Alex Lepe
Jeff Rattikin had long planned to fool with this Internet thing to advance his legal practice, but being a young dad and attorney got in the way. He’s “dusted off” the idea and is moving to use the web to capture a next generation – Millennials – of customers who have legal needs and want immediate access to information, but don’t want to pay for it.
“Lawyers used to feel they were the gatekeepers of information and people need to go to them to find out what the law is,” says Rattikin, 52, whose grandfather and father were lawyers. “That’s no longer the case. Lawyers can’t be the gatekeepers of information. It’s out there; it’s available for free. But the lawyer still plays a pivotal role in analyzing and evaluating a specific situation and applying the law to that situation.”

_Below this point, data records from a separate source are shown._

Computed values

When EuZn2Sn2(1 0 0) surface (space group P4/nmm) (film thickness 9.1 Å) is calculated with DFT-PBEsol, the surface energy σ is 0.69 J/m^2.
We ran HISS on half-Heusler ZrRuSb(1 1 0) surface (film thickness 6.6 Å) and found that its density of states within about 0.2 eV of the Fermi energy is 0.557 states/eV per atom.
We ran hybrid DFT (HSE06) on the neutral Cr self-interstitial (Cr_i) in AgTl2CrCl6 (space group C2/m) (30 atoms per supercell, pure elements as reference) (remark: doubtful: it includes the strain energy of another functional's geometry) and found that its defect formation enthalpy ΔHf is -0.11 eV.
We ran DFT (r2SCAN) on an isolated sheet of ZrVTe4 and found that its unit-cell parameter a is 3.828 angstrom, its b is 6.657 angstrom and its thickness d from the bottommost to the topmost atom is 3.604 angstrom.
We ran DFT (r2SCAN) on MgSiSbAs (space group I2_12_12_1) and found that its cell volume per atom is 26.6 Å³ per atom.
When Sn2Ge3SeTe4(11-20) surface (space group R3m) (film thickness 8.7 Å) is calculated with SCAN+rVV10, the CBM depth below vacuum is 4.10 eV.
When BaAg2Al (space group P6_3/mmc) is calculated with MACE-MPA-0 (machine-learned potential), the single-crystal elastic constant C44 is 14.91 GPa, the νH is 0.262, the polycrystalline longitudinal elastic wave velocity vl is 3.374 km s⁻¹, the transverse sound velocity vt of the polycrystalline aggregate is 1.917 km s⁻¹ and the Debye temperature from elastic constants is 211.1 K.
We ran DFT-PBEsol on Sr2AuN (space group P21/m) and found that its closest atom–atom distance is 2.542 angstrom.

Simulation summary

r²SCAN gives an O atom (bonded to 1 Ga and 2 Zn; 1.70 Å from the defect) at interstitial H (charge +1; as a hydroxyl; nearest metals Ga at 2.4 Å, Zn at 2.6 Å, Ga at 2.6 Å, Ga at 3.1 Å and Zn at 3.1 Å) in amorphous InGaZnO4 (remark: such values missed their lab check; a learned potential made the glass; the sign means little, as η is near 1) an oxygen-17 quadrupolar coupling C_Q of 3.33 MHz and an EFG asymmetry parameter η of 0.96.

DFT results

[PET-OMat-S (machine-learned potential)] cubic Ba3PCl3 (#221): lowest zone-centre optic mode frequency (negative when imaginary) = 47.48 1/cm, orientation-averaged phonon thermal conductivity at 300 K = 2.185 W m-1 K-1, mean κ_lat of the monoisotopic crystal at T = 300 K = 2.192 W m-1 K-1
[DFT-PBEsol] cubic Y3InN (#221): lowest zone-centre optic mode frequency (negative when imaginary) = 114.0 1/cm
[DFT-HSE06] Zn2HgAsI3 (Pm), +2.4% biaxial strain in the (010) plane: lowest zone-centre optic mode frequency (negative when imaginary) = 24.94 1/cm
[DFT-HSE06] tetragonal K5AuO2S (#123): lowest zone-centre optic mode frequency (negative when imaginary) = 51.47 1/cm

Simulation summary

1. short-circuited Al(111)/HfO<sub>2</sub>(111)/Al(111) capacitor with the film in the ferroelectric Pca2_1 phase, sharp-interface monodomain model, 6 cation planes, fcc Al strained to the film's in-plane cell, cubic fluorite reference for P: RPBE on r²SCAN+rVV10 geometries (remark: the same calculation in HSE06 missed its lab check) electron SBH at the interface on the tail side of the polarization vector 1.20 eV, E<sub>C</sub> − E<sub>F</sub> at the interface that the polarisation points towards 1.36 eV, p-type SBH (polarization away from the interface) 3.35 eV, Schottky barrier for holes Φ<sub>Bp</sub> (P toward the contact) 3.20 eV
2. MFM capacitor at V = 0 (film: Pca21 Hf<sub>0.5</sub>Zr<sub>0.5</sub>O<sub>2</sub> (111), both electrodes: Ru (0001)), 6 cation planes thick, ordered alloy, hcp Ru strained to fit the film, abrupt single-domain model, polarization counted from cubic fluorite, with 1/2 O added and 1/2 H added for each outermost cation at its top interface, polarized toward the top interface: LDA on r²SCAN+rVV10 geometries (remark: the same calculation in HSE06 missed its lab check; the film became distorted at an interface) electron SBH at the interface on the tail side of the polarization vector 1.66 eV, E<sub>C</sub> − E<sub>F</sub> at the interface that the polarisation points towards 2.22 eV, p-type SBH (polarization away from the interface) 2.37 eV, Schottky barrier for holes Φ<sub>Bp</sub> (P toward the contact) 1.81 eV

First-principles data

* manganese hafnium nitride MnHf4N5 (space group I4/m): DFT (r2SCAN) (remark: metallic, and in good metals electrons carry most of the heat) bulk-to-shear modulus ratio 1.59, longitudinal speed of sound 6.27 km/s, shear sound velocity 3.67 km/s, mean acoustic wave velocity 4.07 km/s, θ_Debye 537 K, minimal lattice thermal conductivity (k_min) 1.5 W m-1 K-1
* Sr2Pt2Ga3Sn intermetallic (space group Cm): DFT (r2SCAN) (remark: metallic, and in good metals electrons carry most of the heat) bulk-to-shear modulus ratio 2.02, longitudinal speed of sound 3.56 km/s, shear sound velocity 1.95 km/s, mean acoustic wave velocity 2.17 km/s, θ_Debye 229 K, minimal lattice thermal conductivity (k_min) 0.52 W m-1 K-1
* cadmium indium selenide CdIn2Se4 (space group I-42m): r²SCAN+rVV10 bulk-to-shear modulus ratio 2.17, longitudinal speed of sound 3.22 km/s, shear sound velocity 1.72 km/s, mean acoustic wave velocity 1.92 km/s, θ_Debye 188 K, minimal lattice thermal conductivity (k_min) 0.40 W m-1 K-1
* CrV2S6 (space group P2/c): r²SCAN+rVV10 bulk-to-shear modulus ratio 1.64, longitudinal speed of sound 4.32 km/s, shear sound velocity 2.51 km/s, mean acoustic wave velocity 2.78 km/s, θ_Debye 315 K, minimal lattice thermal conductivity (k_min) 0.75 W m-1 K-1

We ran HISS on tetragonal YPd₅Sn (P4/mmm, #123) and found that its calculated energy band gap is 0.00 eV.
When B4P3Sb (Amm2) (+1.5% uniaxial strain along [100]) is calculated with PBE0, the calculated energy band gap is 1.92 eV.
We ran HSE06 hybrid DFT on Si2CN4 (Aea2) (+0.75% shear strain between [001] and [100]) and found that its calculated energy band gap is 5.77 eV.
We ran HSE06 hybrid DFT on CuHg2GaSe4 (I-4) (+2.25% shear strain between [110] and [001]) and found that its calculated energy band gap is 0.43 eV.
We ran HSE06 hybrid DFT on cubic CoMgSb (F-43m, #216) and found that its calculated energy band gap is 0.00 eV.
We ran HSE06 hybrid DFT on orthorhombic HfTaNiSi₃ (Amm2, #38) and found that its calculated energy band gap is 0.00 eV.
When rutile GeO2 (P42/mnm) is calculated with HSE06 hybrid DFT, the calculated energy band gap is 3.74 eV. Experimentally, it has a band gap of 4.6 eV (rutile).
When monoclinic CsI₂ (C2/m, #12) is calculated with DFT (PBEsol), the calculated energy band gap is 1.68 eV.
When monoclinic La₂Rh₂Ag (P2/m, #10) is calculated with r²SCAN+SOC, the calculated energy band gap is 0.00 eV.
We ran DFT-LDA on cubic ZrV₃ (Fm-3m, #225) and found that its calculated energy band gap is 0.00 eV.
When trigonal Hf₂N₂S (P-3m1, #164) (at p = 4 GPa) is calculated with DFT (PBEsol), the calculated energy band gap is 0.82 eV.
We ran HSE06 hybrid DFT on monoclinic CsRb₂InBr₄ (P2/m, #10) (+3.6% [010] uniaxial strain) and found that its calculated energy band gap is 3.93 eV.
Task: estimate the DFT (PBE) result for tetragonal aluminum tantalate in #109.
Answer: magnetization M 0.00 μ_B/atom

Q: What does DFT (r2SCAN) give for rhombohedral RuCrCa₂O₆ in #148?
A: The magnetization M is 0.00 μ_B/atom.

Q: What does DFT (PBE) give for orthorhombic ReLi₂N₃ in #36?
A: The magnetization M is 0.00 μ_B/atom.

Task: estimate the DFT (r2SCAN) result for trigonal PdBrF in #156.
Answer: magnetization M 0.00 μ_B/atom

Task: estimate the DFT (r2SCAN) result for TaNiPt2 in I4/mmm.
Answer: magnetization M 0.00 μ_B/atom

Q: What does DFT (PBE) give for cubic Co₂MnV in #225?
A: The magnetization M is 1.44 μ_B/atom.

Q: What does DFT (r2SCAN) give for hexagonal Ni₂ScGe in #194?
A: The magnetization M is 0.00 μ_B/atom.

Task: estimate the DFT (r2SCAN) result for monoclinic NaGe₂N₃ in #8.
Answer: magnetization M 0.00 μ_B/atom

Q: What does DFT (r2SCAN) give for RhSi in P21/c?
A: The magnetization M is 0.00 μ_B/atom.

Task: estimate the DFT (r2SCAN) result for trigonal Pd₃Mn₂As in #164.
Answer: magnetization M 0.00 μ_B/atom

Task: estimate the DFT (r2SCAN) result for Lu2HgF6 in Fm-3m.
Answer: magnetization M 0.00 μ_B/atom

Task: estimate the DFT (r2SCAN) result for rhombohedral CeSrN₂ in #160 (remark: the magnetic order is undecided).
Answer: magnetization M 0.02 μ_B/atom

Rattikin, a member of the Entrepreneurs’ Organization who’s built his Fort Worth law practice off of title and traditional civil transactional law services and a specialty in 10-31 tax exchanges, is working off of three platforms: his Rattikin “bricks and mortar” law firm and website, the texaslegaldocs.com site he launched in 2009 and is simplifying, and getlegal.com, a national site he owns with the Fort Worth attorney Phillip Galyen. He’s converting the three to a uniform process that will enable staff to extract information from potential clients and serve them the same way, regardless of how they contact him.
Secret recipe: The secret is to merge the reputation and experience of a qualified award-winning attorney with the visibility and access that today’s consumers are demanding. The access is the key. If I’m doing it online, people have got to find me, my website has got to be intuitive, and it’s got to be efficient.
Services: My practice is all transactional in nature. If I can do real estate, business and estate planning online at a great price point, we’re going to be very successful. Texas real estate law is the same all over the state.
Competitors: There are so many free forms out there right now. The problem with the free forms, they are generally multistate, generic forms. People who go online to get those forms don’t know how to fill out the questionnaires. A computer generates these forms, which are bad forms to begin with. My texaslegaldocs.com was never a computer-generated form. It extracted information from the clients so we could recommend and deliver the proper forms.
Upcoming changes to the site, which has charged a flat fee per document: We’re not going to sell documents anymore. We’ll give the documents for free. I’m creating these packages, where online, (clients) can tell us what their need is, and we will evaluate, analyze, and recommend, and we then execute the documents they need. Clients (will be paying) for the expertise and experience and knowledge of Texas law we have.
Getting the word out: I’m talking to some advertising agencies right now about all levels of advertising and marketing. Social media, obviously, is going to be a key part of it. And of course, SEO and making sure we’re visible on Google is very important.
Billings, online vs. brick and mortar today: It’s probably 20-25 percent. It could go to 75 percent if it performs like I think it could.
How getlegal.com, founded in 2009 by Galyen and joined by Rattikin in 2014, works: That service does not practice law. It’s educating the consumer to various topics of law. Once they educate themselves, then they can make the decision: Do I need a form, or do I want to contact an attorney? We put attorneys and consumers together. We allow attorneys to be attorneys in residence on particular subject matter. We also have plans for physical marketplaces for legal services.
Potential markets: There’s a huge untapped market for legal services for Hispanics in the United States. Getlegal also plans on being the market leader on video content.
When do the first brick-and-mortar locations come along: We’re probably talking 2018. The goal would be to establish getlegal as a known brand name in various markets. We don’t need to go national all at once, but certainly in the top five states.
How many lawyers do you have? I have three, but I anticipate probably two more by the end of the year. We have a staff of eight, but that’s going to be increasing rapidly as well.